The main components of a closed-loop control system include:
Reference Input: The target output that the system is designed to follow.
Error Detector: Compares the feedback signal with the reference input to generate an error signal.
Controller: Calculates the corrective action needed to minimize the error and bring the system output closer to the setpoint.
Process: The system being controlled, such as a motor or chemical process.
Controlled Output: The parameter or variable that the control system aims to control and regulate.
Feedback: Part of the output signal fed to the error detector for comparison with the reference input”
How does this relate to the problematic systems of communism and the failure of those governments? Here is how we can correlate it:
• Reference Input: The Central Committee tasked with coming up with the economic plan that is rigid enough to pass muster with the Secretary – i.e. the dictator’s (Supreme Leader) wishes and aligns with his desires. Usually written by people who have no business coming up with economic ideas, for they lack both the training or the desired necessity to identify and understand real world implications of asinine ideas they deem essential.
• Error Detector: eliminated – the system is deemed perfect because it originated with the perfect being – the Supreme Leader. There is nor can there be any room for discussion. Therefore, all real controls that would point out the glaring mistakes in the plan are eliminated as counterrevolutionary.
• Controller: The apparatus that is designed to carry out punitive tasks to punish real people for failures in the rigged system for non-existent “crimes” they may have committed to explain away or hide the glaring failures of the plan.
• Process: Usually a 5-year plan that sets out the goals of the Supreme Leader.

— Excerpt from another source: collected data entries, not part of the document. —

LAK on r2SCAN geometries run on amorphous In-Ga-Zn oxide (In:Ga:Zn = 5:1:3), Zn atom (neighbours O at 1.94, 2.01, 2.03 and 2.14 Å; nearest metal In at 2.71 Å; 2.43 Å from the defect) at an O vacancy holding one H (charge 0; as H on metal; the missing O was bonded to 2 In, 1 Ga and 1 Zn; nearest metals Ga at 2.0 Å, In at 2.1 Å, In at 2.2 Å, Zn at 2.4 Å and In at 3.4 Å) (remark: a learned potential made the glass; this form is never the stable one in HSE06) finished: site-projected s spin magnetisation (PAW sphere) = 0.011 electrons, l = 1 projected spin population in the atom's PAW augmentation sphere = 0.030 electrons, local d spin magnetization in the PAW sphere = 0.022 electrons
r2SCAN-D4//PBE0-D3(BJ) run on the gas-phase reaction BMe2(NEtMe) → BMe2(NHMe) + C2H4 (remark: not checked against measurements) finished: single-step barrier height in enthalpy at 298 K = 328.7 kJ mol⁻¹
RPBE//rev-vdW-DF2 run on the reaction SiH2I2* → SiHI2* + H* on Si-terminated Mo3Si(110) (remark: not checked against measurements) finished: reaction energy with each species adsorbed separately = 0.09 eV
HSE06-D3//r2SCAN+rVV10 run on Sn(NMe2)4 adsorbed on Si0.5Ge0.5(100), with OH on each dimer's Si and H on its Ge, on alternate sides of the row, coverage 0.82 per nm², reacted: SnC8H26N4 (with H2 from the surface, on Ge) (remark: not checked against measurements; one random arrangement of the alloy; other products may be lower) finished: reactive adsorption energy relative to the gas-phase molecule (negative = exothermic) = -2.28 eV
PBEsol ΔSCF on r2SCAN+rVV10 geometries run on clean Si-Co-Si trilayer-terminated CoSi2(111), surface Si atom (bonded to 3 Co, and to Cl and Mo of the adsorbate; 0.3 Å above the adsorbate-free surface's top heavy atom) beside reacted MoCl5 (split into Cl3Mo (on Co and Si), Cl (on Co and Si) and Cl (on Si)), coverage = 0.91/nm2 (remark: its lab check passed, but had no case like this; other products may be lower) finished: Fermi-referenced Si 2p3/2 XPS binding energy calibrated to a single measured peak = 99.67 eV, Si 2p3/2 core-level shift with respect to the substrate line = 0.09 eV
B2GP-PLYP-D3(BJ)//ωB97X-D3(BJ) run on gas-phase dissociative electron attachment e⁻ + SiH2(OiPr) → SiH2⁻ + OiPr (remark: not checked against measurements) finished: thermochemical threshold at 0 K = 2.86 eV
HSE06+rVV10 on r2SCAN+rVV10 geometries run on one Ca atom on free-standing monolayer 1H-WS2 with a vacancy of one W and three of its S neighbours (cut from the upper face) (remark: not checked against measurements; leaving the opening costs more) finished: penetration barrier from above, relative to the landing site = 1.17 eV, crossing barrier from the lower face to the upper face, with the landed adatom as initial state = 1.09 eV
LAK on r2SCAN geometries run on amorphous 1:1:2 indium-gallium-zinc oxide, Zn atom (bonded to 5 O at 1.94 to 2.18 Å), quenched structure 4, no defects (remark: such values missed their lab check; a learned potential made the glass) finished: C_Q (e²qQ/h) of ⁶⁷Zn = -11.9 MHz
r2SCAN+rVV10 run on In/Nb co-substituted HfO2 (monoclinic, P21/c) with cation fractions of 12.5% and 12.5%, respectively, stress-free, Hf24In4Nb4O64 SQS supercell, one configuration (remark: not checked against measurements) finished: average high-frequency dielectric constant ε∞ = 4.79
ωB97M-V//ωB97X-D3(BJ) run on the gas-phase dissociative electron attachment e⁻ + CFCl2I → CCl2I⁻ + F (remark: not checked against measurements) finished: thermochemical threshold at 0 K = 2.31 eV
B2GP-PLYP-D3(BJ)//ωB97X-D3(BJ) run on electron-impact ion-pair formation from gas-phase LaCl2Br giving LaClBr⁺ and Cl⁻ (remark: not checked against measurements) finished: thermochemical threshold at 0 K = 7.67 eV
r2SCAN-D4//ωB97X-D3(BJ) run on dissociative (e,2e) ionization of gas-phase Re(OH)3 to OH⁺ and neutral Re(OH)2 (remark: not checked against measurements; includes a large, rough spin-orbit shift; a ground state's spin is unsure) finished: thermochemical threshold at 0 K = 17.36 eV
RPBE//rev-vdW-DF2 run on the reaction CHCHCHCHC* → CHCHCHCH* + C* on Si-terminated tetragonal MoSi2(112) (remark: not checked against measurements; the surface itself rearranges) finished: reaction energy with each species adsorbed separately = 1.16 eV
HSE06 run on a Ga dangling bond (backed by three N) with added Cl near the interface of SiO2 on the polar faces of GaN, 0.7 Å into the GaN from interface 1, the Ga face, (0001), of GaN against SiO2 (remark: one site in one model; the site was built around H, so may be tight; a lower structure may be missing; the passivant doesn't stay bonded at the defect; the defect moves or rebonds away from this site; not checked against measurements) finished: energy cost of removing the bound Cl as a free atom with the Fermi energy at the valence band edge Ev of GaN = 1.00 eV
optB88-vdW//rev-vdW-DF2 run on the reaction NH3* → NH2* + H* on Ru(0001) precovered with 1.3 PhEt per nm², 1.59 nm² cell, PhEt: ethylbenzene (remark: not checked against measurements) finished: reaction energy with each species adsorbed separately = -0.13 eV
r2SCAN run on Σ25 (430)[001] symmetric tilt grain boundary in CsCl-type NiAl (remark: not checked against measurements; may depend on the cell's size) finished: γGB = 1.059 J/m², excess volume per unit interface area = 0.27 Å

• Controlled Output: The means with which the production is siphoned off to pad the wealth of those on the top, starting with the Supreme Leader. But because it is a closed-loop circuit, any wealth that is siphoned off, essentially does so at the cost of everyone else. I.E. for a small group of people to become wealthy, everyone else has to become poorer and because the system does not produce nor allow for the introduction of foreign material, universal decimation of the overall economy is almost impossible to prevent.
• Feedback: until such time as the pressure expands to the point where it blows up the system, feedback consists of only affirmations and adulations given up towards the Supreme Leader about the vast resources of knowledge he appears to be bestowing on the plan from those who benefit from the plan most aside from the Leader.
Essentially the failure of communism can be attributed to the closed-loop system it designed for itself as an economic agenda, where the possibility of free trade, of advancement for most of the population and of a balance of fairness is virtually eliminated. It creates the potential to both economically and politically fosters an aura of resentment and a picture of bondage for much of the population while the top 1% happily siphon off and use resources freely to always further enrich themselves.
It starts in a similar fashion as a controlling spouse might start off an abusive relationship: by attempting to isolate and cut off ties between their victim and anyone who might come to their aid. Isolationism and lack of outside interaction leads to a world where everything can be explained in terms of the Supreme Leader’s vision because there simply is no other source of information or capital available to the people.
The only good thing we can point to in this scenario: it is not tolerated for long. Eventually, people living on bread and water will want something else. And they will do just about anything to get something else. That is ultimately why communism failed and unfortunately, that is also why economic systems that practice protectionism ultimately fail. Because they are perceived by the population as methods for the top class to enrich themselves at the expense of everyone else. They are ok with the top enriching themselves, if they can also advance somewhat and see optimism on the horizon. The problem starts when someone brazenly and with malice cuts that lifeline for the population. That lack of perceived fairness is what ultimately gets people mad.